Towards member patterns
Brian Goetz
brian.goetz at oracle.com
Fri Jan 26 12:31:54 UTC 2024
> I think your proposal solves the cases where the type you are switching on is closed (final, sealed) but not if the type is open (non-sealed).
A bold claim! Let's see how this stacks up.
> Let's take an example, let suppose I've the following hierarchy
>
> public sealed interface Tree {
... snip ... sealed class, private implementation classes, public static
factories, public static patterns ... check.
> If I want to have a static method children that returns all the children of the Tree, using the pattern matching I would like to write
>
> static List<Tree> children(Tree tree) {
> return switch(tree) {
> case Tree.none() -> List.of();
> case Tree.cons(Tree child) -> List.of(child);
> };
> }
Full disclosure: we're not totally there yet. This switch isn't (yet)
exhaustive; we need a way to mark none+cons as being an exhaustive set.
That's on the list, but was looking to sync on the broad strokes first.
> As I said, it works great with a closed hierarchy, but now let suppose the hierarchy is not sealed, if the hierarchy is not sealed, having static factories make less sense because we do not know all the subtypes.
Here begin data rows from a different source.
Neural-network predictions for real and hypothetical materials (not first-principles results):

Calculations on Nd3H21C23S4O23 [Immm] with ML-HSE06 (remark: 4f levels left out) yield a predicted band gap of 3.1 eV.
With ML-HSE06 + SOC, we obtain for the interface of Ge0.96875Si0.03125 with Ge0.84375Si0.15625, coherently strained to (001)-oriented Sb (remark: this method failed a lab check) a hole barrier from the first layer into the second of 0.1 eV.
With ML-r2SCAN+rVV10, we obtain for La2Co2Zn intermetallic [Immm] a predicted band gap of 0.0 eV.
With ML-r²SCAN, we obtain for Ca3ZnO4 (calcium zinc oxide) [I-42m] an electronic permittivity by r2SCAN of 3.3.
With ML-r2SCAN+rVV10, we obtain for Al4 Ge3 Hg2 S14 Sr3 [Pmc2_1] a predicted band gap of 2.0 eV.
With ML-HSE06, we obtain for the v_{Ga} defect in Ga1 Mg2 P1 Si1 [P2_1/m] (remark: further charges may be stable) a transition level above valence band (+1/0) of 0.5 eV.
Calculations on Mg3Sb2C3 [P-3m1] with ML-r²SCAN yield a shear modulus of 32 GPa.
With ML-r²SCAN, we obtain for B(OH)3 [P63/m] an electronic permittivity of 2.3.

Crystal  Symmetry  Theory  Estimated bandgap [eV]
FeCoGa  P-3m1  ML-r2SCAN  0.00
Sc32Ga6Co9Sb18  Cmm2  ML-r2SCAN  0.00
La(NH$_2$)I$_2$  Pmmn  ML-r2SCAN  3.50
La$_4$CoFe$_3$  Pmm2  ML-r2SCAN+rVV10  0.00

I don't see this. (As one example, consider List: it is open, yet there
are static factories like List.of(...)). We had static factories long
before we had sealed hierarchies. But let's keep going.
> So we have
>
> public interface Tree {}
> public enum None implemnts Tree { NONE }
> public class Cons implements Tree {
> private final Tree tree;
>
> public Cons(Tree tree) { this.tree = tree; }
> }
>
> and in the future, someone may add
> public class Node {
> private final Tree, left, right;
>
> public Node(Tree left, Tree right) { this.left = left; this.right = right; }
> }
>
> Because the hierarchy is open, we need to use the late binding here.
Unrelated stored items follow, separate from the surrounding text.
ML-r2SCAN+rVV10 with HSE06 band edges gives indium monoselenide monolayer on a tungsten(100) electrode (remark: this method failed a lab check) a Schottky barrier Φ$_n$ of 1.06 eV.
ML-r2SCAN+rVV10 with HSE06 band edges gives zirconium nitride chloride monolayer on a CuZn(110) electrode (remark: this method failed a lab check) a Schottky barrier Φ$_n$ of 0.26 eV.
ML-r2SCAN+rVV10 with HSE06 band edges predicts that bismuth oxychloride monolayer on a 1T-TaS$_2$ electrode (remark: this method failed a lab check) has a Schottky barrier Φ$_n$ of 0.62 eV.
ML-r2SCAN+rVV10 with HSE06 band edges predicts that monolayer h-BN on Ru(0001) (remark: this method failed a lab check) has a Schottky barrier Φ$_n$ of 2.88 eV.
ML-r2SCAN+rVV10 with HSE06 band edges gives gallium selenide monolayer on a palladium(110) electrode (remark: this method failed a lab check) a Schottky barrier Φ$_n$ of 1.19 eV.
ML-r2SCAN+rVV10 with HSE06 band edges gives monolayer WSi2N4 on Sb(0001) (remark: this method failed a lab check) a Schottky barrier Φ$_n$ of 1.22 eV.
ML-r2SCAN+rVV10 with HSE06 band edges predicts that platinum ditelluride monolayer on a nickel monoaluminide (110) electrode (remark: this method failed a lab check) has a Schottky barrier Φ$_n$ of 0.86 eV.
ML-r2SCAN+rVV10 with HSE06 band edges gives platinum disulfide monolayer on a ruthenium(10$\bar{1}$1) electrode (remark: this method failed a lab check) a Schottky barrier Φ$_n$ of 1.42 eV.
ML-r2SCAN+rVV10 with HSE06 band edges gives monolayer GeS on Sn(101) (remark: this method failed a lab check) a Schottky barrier Φ$_n$ of 1.02 eV.
ML-r2SCAN+rVV10 with HSE06 band edges gives monolayer BiOCl on Fe(110) (remark: this method failed a lab check) a Schottky barrier Φ$_n$ of -0.40 eV.
ML-r2SCAN+rVV10 with HSE06 band edges gives bismuth oxyiodide monolayer on a hafnium(0001) electrode (remark: this method failed a lab check) a Schottky barrier Φ$_n$ of -0.71 eV.
ML-r2SCAN+rVV10 with HSE06 band edges predicts that WSSe monolayer (S side down) on a copper(110) electrode (remark: this method failed a lab check) has a Schottky barrier Φ$_n$ of 0.42 eV.
ML-r2SCAN+rVV10 with HSE06 band edges predicts that zirconium nitride chloride monolayer on a silver(111) electrode (remark: this method failed a lab check) has a Schottky barrier Φ$_n$ of 0.12 eV.
ML-r2SCAN+rVV10 with HSE06 band edges gives zirconium triselenide monolayer on a tantalum disulfide electrode (remark: this method failed a lab check) a Schottky barrier Φ$_n$ of 1.10 eV.
ML-r2SCAN+rVV10 with HSE06 band edges gives monolayer WSi2N4 on Co(10-10) (remark: this method failed a lab check) a Schottky barrier Φ$_n$ of 0.54 eV.
ML-r2SCAN+rVV10 with HSE06 band edges predicts that zirconium nitride chloride monolayer on a Td-WTe$_2$ electrode (remark: this method failed a lab check) has a Schottky barrier Φ$_n$ of 0.21 eV.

> So i may rewrite children like this
> static List<Tree> children(Tree tree) {
> return switch(tree) {
> case that.extract(List<Tree> list) -> list; // wrong syntax, it's just to convey the semantics
> };
> }
I'm not sure what this example is supposed to say, since `that` is only
defined inside the body of a pattern method. Are you trying to do
child-extraction as a pattern, rather than as an accessor? (This is a
modeling question.) I'm not sure this is a great modeling for a Tree,
but let's look past that. If so, Tree needs an _abstract pattern_ that
binds a List<Tree>. That's easy:
interface Tree<T> {
public __inverse Tree withChildren(List<T> children);
}
and the subclasses can each override it:
class Empty<T> implements Tree<T> {
public __inverse Tree withChildren(List<T> children) {
yield Collections.emptyList();
}
}
...
and the client can take an arbitrary Tree and match it:
case Tree.withChildren(var children) -> ...
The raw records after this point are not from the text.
{"compound": "1L-Bi2Se3 supported on hafnium(10-10)", "method": "ML-r²SCAN+rVV10 with HSE06 band edges", "remark": "this method failed a lab check", "Schottky barrier height for electrons [eV]": -0.46}
{"compound": "1L-SnO supported on palladium(100)", "method": "ML-r²SCAN+rVV10 with HSE06 band edges", "remark": "this method failed a lab check", "Schottky barrier height for electrons [eV]": 2.08}
{"compound": "1L-ZrNCl supported on Td-WTe2", "method": "ML-r²SCAN+rVV10 with HSE06 band edges", "remark": "this method failed a lab check", "Schottky barrier height for electrons [eV]": 0.21}
{"compound": "1L-PtTe2 supported on indium(101)", "method": "ML-r²SCAN+rVV10 with HSE06 band edges", "remark": "this method failed a lab check", "Schottky barrier height for electrons [eV]": 0.60}
{"compound": "1L-SnSe2 supported on tantalum disulfide", "method": "ML-r²SCAN+rVV10 with HSE06 band edges", "remark": "this method failed a lab check", "Schottky barrier height for electrons [eV]": 0.92}
{"compound": "1L-Bi2Se3 supported on tin(101)", "method": "ML-r²SCAN+rVV10 with HSE06 band edges", "remark": "this method failed a lab check", "Schottky barrier height for electrons [eV]": -0.78}
{"compound": "1L-WSSe (S side down) supported on tin(100)", "method": "ML-r²SCAN+rVV10 with HSE06 band edges", "remark": "this method failed a lab check", "Schottky barrier height for electrons [eV]": 0.49}
{"compound": "1L-MoSi2N4 supported on hafnium nitride (100)", "method": "ML-r²SCAN+rVV10 with HSE06 band edges", "remark": "this method failed a lab check", "Schottky barrier height for electrons [eV]": -0.15}
{"compound": "1L-SnS2 supported on CuZn(110)", "method": "ML-r²SCAN+rVV10 with HSE06 band edges", "remark": "this method failed a lab check", "Schottky barrier height for electrons [eV]": 0.66}
{"compound": "1L-Bi2Te3 supported on osmium(0001)", "method": "ML-r²SCAN+rVV10 with HSE06 band edges", "remark": "this method failed a lab check", "Schottky barrier height for electrons [eV]": -0.68}
{"compound": "1L-GaSe supported on cadmium(10-10)", "method": "ML-r²SCAN+rVV10 with HSE06 band edges", "remark": "this method failed a lab check", "Schottky barrier height for electrons [eV]": 0.73}
{"compound": "monolayer GaSe on Rh(110)", "method": "ML-r²SCAN+rVV10 with HSE06 band edges", "remark": "this method failed a lab check", "Schottky barrier height for electrons [eV]": 1.02}
{"compound": "1L-SnO supported on titanium(0001)", "method": "ML-r²SCAN+rVV10 with HSE06 band edges", "remark": "this method failed a lab check", "Schottky barrier height for electrons [eV]": 1.63}
{"compound": "1L-BiOBr supported on platinum(111)", "method": "ML-r²SCAN+rVV10 with HSE06 band edges", "remark": "this method failed a lab check", "Schottky barrier height for electrons [eV]": 0.19}
{"compound": "monolayer antimonene on Zn(10-10)", "method": "ML-r²SCAN+rVV10 with HSE06 band edges", "remark": "this method failed a lab check", "Schottky barrier height for electrons [eV]": 0.79}
{"compound": "1L-arsenene supported on tantalum carbide (100)", "method": "ML-r²SCAN+rVV10 with HSE06 band edges", "remark": "this method failed a lab check", "Schottky barrier height for electrons [eV]": 0.29}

So I don't see that this doesn't work, but I think I see where you got
confused.
> Here, we we want to call an abstract pattern method that will be implemented differently for each subclasses, but your proposal does not allow that (sorry for the pun).
Yes, it does. (This conversation would be easier if you could frame
this as a question ("Can I ...") rather than an statement ("It is not
possible...") which turns out to be incorrect.)
> Inside a pattern, there are two implicit values, we have 'this' as usual and we have 'that' (we call it that way) that represent the value actually matched.
Correct. Let's talk about the role of these two context variables.
Every pattern has a match candidate. This is the thing on the RHS of
the instanceof, or the selector in the switch. It is the thing about
which we ask "does the thing match the pattern."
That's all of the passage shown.